The text below is a message about tombstone rubbings. Decide whether each of these statements agrees with it, answering yes or no for each and quoting exactly the words of the text that settle the matter.
1. The writer who prefers the squirt bottle makes rubbings of stones that are in excellent condition.
2. Lettering shows up better in a photo when the stone has been spritzed with water.
3. Maryland law allows the property owners to remove the tombstones.

╭─ Source text

I am very well aware that tombstone rubbings are discouraged and that is not
my preferred method. I don't do rubbings, never have. I don't even do
rubbings of a stone in excellent condition. However this is extenuating
circumstances. The reason for doing rubbings on these particular tombstones is that the
tombstones are so badly broken and cannot be restored. I think that Lynn would
agree that the only way to preserve the inscription on the tombstone is to do a
rubbing of the badly damaged stones to try to piece the inscription together
in order to use the information on another tombstone if reparations are made.
Incidentally, my personal preferred method of getting a transcription of a
tombstone which is difficult to read is to use a squirt bottle of water and
spritz the stone then take a photo. The lettering turns out much better on a photo
of a tombstone with this method. The inscription is much easier to read when
the stone is wet.
Better yet, let nature do the job. Go to the cemetery after a light rain when
the stones are still damp. I have found through lots of experience that this
method is best for reading those hard to read dates or inscriptions. :-)
In a message dated 12/26/2003 6:15:05 PM Eastern Standard Time,
Under Maryland law the property owners cannot remove
the tombstones, go check the Coalition to Protect MD's
Burial Sites, under applicable laws. All sorts of
permissions, etc., must be secured before moving any
tombstones ... including descendants/family members.
Also from looking at the condition of the headstones,
I'd say you probably should not make rubbings.
Tombstone rubbings are discouraged by the Association
for Gravestone Studies unless the tombstone is in
excellcent condition. It is very easy to harm a stone
by a rubbing.
Also check their suggestions for the correct method(s)
of cleaning and restoring damaged tombstones.

╰─
╭─ Material provided

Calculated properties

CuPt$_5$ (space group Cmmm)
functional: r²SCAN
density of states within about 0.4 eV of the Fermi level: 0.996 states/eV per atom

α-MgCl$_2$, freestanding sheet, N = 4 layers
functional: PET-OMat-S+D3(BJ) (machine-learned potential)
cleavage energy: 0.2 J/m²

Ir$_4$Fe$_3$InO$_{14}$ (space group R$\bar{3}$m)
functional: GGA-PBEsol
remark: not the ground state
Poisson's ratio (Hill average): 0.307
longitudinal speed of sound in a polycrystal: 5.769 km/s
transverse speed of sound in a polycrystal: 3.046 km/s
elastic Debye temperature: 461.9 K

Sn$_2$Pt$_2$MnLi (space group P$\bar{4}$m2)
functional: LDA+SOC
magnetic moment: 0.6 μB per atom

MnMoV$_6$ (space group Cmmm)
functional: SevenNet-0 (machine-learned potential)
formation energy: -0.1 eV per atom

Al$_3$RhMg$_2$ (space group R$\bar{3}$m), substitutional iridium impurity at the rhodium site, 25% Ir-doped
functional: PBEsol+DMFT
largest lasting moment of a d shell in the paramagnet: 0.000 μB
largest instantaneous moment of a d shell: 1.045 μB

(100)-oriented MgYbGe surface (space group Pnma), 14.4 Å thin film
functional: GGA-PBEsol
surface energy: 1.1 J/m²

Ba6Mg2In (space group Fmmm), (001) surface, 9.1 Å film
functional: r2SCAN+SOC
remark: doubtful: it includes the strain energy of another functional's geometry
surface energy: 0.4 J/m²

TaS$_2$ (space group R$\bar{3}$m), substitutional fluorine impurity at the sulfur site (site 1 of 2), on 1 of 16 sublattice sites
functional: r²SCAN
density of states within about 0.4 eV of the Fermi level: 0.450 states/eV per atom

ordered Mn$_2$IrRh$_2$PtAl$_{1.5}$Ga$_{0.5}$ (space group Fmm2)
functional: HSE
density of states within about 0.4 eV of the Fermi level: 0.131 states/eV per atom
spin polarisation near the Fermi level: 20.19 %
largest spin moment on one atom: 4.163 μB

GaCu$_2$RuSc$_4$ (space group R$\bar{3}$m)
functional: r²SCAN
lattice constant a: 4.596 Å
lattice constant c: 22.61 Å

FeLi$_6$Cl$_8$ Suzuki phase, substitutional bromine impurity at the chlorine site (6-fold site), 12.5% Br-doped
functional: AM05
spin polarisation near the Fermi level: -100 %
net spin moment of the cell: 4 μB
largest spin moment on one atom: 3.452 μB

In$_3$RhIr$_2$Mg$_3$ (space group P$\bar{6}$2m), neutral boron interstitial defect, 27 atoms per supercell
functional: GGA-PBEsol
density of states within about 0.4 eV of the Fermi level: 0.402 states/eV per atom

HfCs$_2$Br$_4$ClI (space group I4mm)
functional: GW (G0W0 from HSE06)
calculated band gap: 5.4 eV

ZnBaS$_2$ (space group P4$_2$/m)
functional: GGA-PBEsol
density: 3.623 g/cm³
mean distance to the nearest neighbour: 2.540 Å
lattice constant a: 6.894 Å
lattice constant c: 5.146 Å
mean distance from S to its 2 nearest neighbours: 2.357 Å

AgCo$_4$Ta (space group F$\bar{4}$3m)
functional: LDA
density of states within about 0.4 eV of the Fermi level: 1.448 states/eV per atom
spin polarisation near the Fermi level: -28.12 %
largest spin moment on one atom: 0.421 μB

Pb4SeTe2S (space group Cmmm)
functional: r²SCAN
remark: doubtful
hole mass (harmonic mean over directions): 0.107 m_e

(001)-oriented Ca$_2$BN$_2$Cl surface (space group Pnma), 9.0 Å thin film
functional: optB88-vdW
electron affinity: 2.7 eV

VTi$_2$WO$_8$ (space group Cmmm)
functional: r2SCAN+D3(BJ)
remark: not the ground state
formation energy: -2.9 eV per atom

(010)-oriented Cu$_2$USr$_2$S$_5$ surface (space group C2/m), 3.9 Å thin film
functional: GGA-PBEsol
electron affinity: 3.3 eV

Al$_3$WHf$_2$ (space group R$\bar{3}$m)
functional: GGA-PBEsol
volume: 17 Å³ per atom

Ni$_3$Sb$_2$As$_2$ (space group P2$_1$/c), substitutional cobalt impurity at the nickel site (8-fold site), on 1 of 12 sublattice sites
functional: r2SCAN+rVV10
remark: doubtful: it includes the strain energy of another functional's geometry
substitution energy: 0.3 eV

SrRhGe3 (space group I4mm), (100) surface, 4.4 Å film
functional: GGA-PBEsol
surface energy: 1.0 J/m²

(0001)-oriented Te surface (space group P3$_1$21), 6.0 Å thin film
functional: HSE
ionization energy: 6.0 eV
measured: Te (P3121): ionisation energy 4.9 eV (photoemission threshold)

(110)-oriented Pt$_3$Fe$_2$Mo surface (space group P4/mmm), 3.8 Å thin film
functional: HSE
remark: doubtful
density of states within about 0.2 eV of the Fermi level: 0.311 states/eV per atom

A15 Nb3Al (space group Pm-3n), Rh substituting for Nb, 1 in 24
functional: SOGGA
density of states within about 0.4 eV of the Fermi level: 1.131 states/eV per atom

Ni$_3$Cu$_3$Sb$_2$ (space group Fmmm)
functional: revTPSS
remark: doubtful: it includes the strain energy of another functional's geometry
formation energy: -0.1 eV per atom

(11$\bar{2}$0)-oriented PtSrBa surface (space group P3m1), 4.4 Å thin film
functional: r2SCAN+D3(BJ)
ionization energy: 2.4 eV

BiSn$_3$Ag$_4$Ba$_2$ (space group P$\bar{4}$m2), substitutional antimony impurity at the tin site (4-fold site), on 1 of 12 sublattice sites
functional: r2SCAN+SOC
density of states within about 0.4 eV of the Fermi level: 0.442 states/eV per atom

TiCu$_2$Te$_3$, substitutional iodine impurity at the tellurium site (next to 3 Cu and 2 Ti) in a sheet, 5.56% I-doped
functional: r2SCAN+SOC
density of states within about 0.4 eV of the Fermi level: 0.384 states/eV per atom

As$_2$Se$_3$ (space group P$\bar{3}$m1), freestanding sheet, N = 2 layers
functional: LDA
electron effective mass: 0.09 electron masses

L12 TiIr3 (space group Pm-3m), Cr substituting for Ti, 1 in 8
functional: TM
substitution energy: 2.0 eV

╰─

#### Output of the task:
1. No: "I don't even do rubbings of a stone in excellent condition."
2. Yes: "The lettering turns out much better on a photo of a tombstone with this method."
3. No: "Under Maryland law the property owners cannot remove the tombstones"